The Tartar version, in the Relations of Siddhí Kúr,* is very peculiar in all its details: Six persons—a rich youth, a calcu­lator, a mechanic, a physician, and a smith—set out together to seek their fortunes. Arriving at the mouth of a great river, each of them planted a tree of life and then separated, having agreed to meet at the same place again. The rich youth, in the course of his wanderings, marries a beautiful maiden; but the khān takes her from him, and afterwards causes him to be put to death, and his body to be covered with a huge rock. At the time agreed upon the five other wanderers return to the spot where they had planted their trees of life, and, seeing that the youth's tree was withered,* the calculator by his art discovered that he was lying dead beneath a certain rock. The smith with his hammer smote the rock and broke it, and drew forth the body. Then the physician gave the dead youth a draught, and he became alive again. The revived youth having told his com­panions how his beautiful wife had been taken from him, and himself been slain, by the khān, they resolved by all means to recover such a pearl of beauty. Accordingly the mechanic con­structed a wooden Garūda, which went in any direction, as it was guided from within. The painter then decorated the wooden bird with various colours, so that it was wondrous to behold. Then the youth seated himself within the wooden Garūda, which immediately flew through the air, and hovered above the khān's palace. When the khān discovered the strange bird, he bade the wife of the youth go upon the roof and offer food to it, which she did; and the bird descended, and the youth seated her beside him, and they flew away. Having returned to his five companions, the youth and his wife stepped forth from the Garūda, and on their beholding her beauty they began to quarrel among themselves, each claiming her as his wife, because of his share in her recovery, till at length they drew their knives and slew one another.

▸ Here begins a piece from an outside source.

ML-r2SCAN meta-GGA predicts that triclinic Zn₂Cu₂AlF₁₂ in #2 (300 K) has an isotopically pure lattice thermal conductivity of 4 W/(m K). ML-r2SCAN meta-GGA predicts that hexagonal PrIr₃B₂ in #191 has a plasma frequency of 4.3 eV.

Such is the outline of the Tartar version of this old-world tale. The wooden Garūda here performs the part of the Enchanted Horse of the Thousand and One Nights, which, however, had reached Europe long before that entertaining work was com­posed. The contrivance in the Tartar tale was, in fact, borrowed from Hindū fiction: in a story in the Kathá Sarit Ságara, the hero, in love with a princess, personates Vishnū, and rides on a wooden representation of Garūda (the bird of Vishnū), guided by a pin and moving by magic—the prototype of

The wondrous steed of brass
On which the Tartar king did ride,

in Chaucer's “half-told tale of Cambuscan bold,” and of all other self-moving machines so famed in romance.* —Of European variants, the best is perhaps the well-known German fairy tale of the Four Clever Youths who rescued from a dragon the king's daughter, and were all amply recompensed for their pains.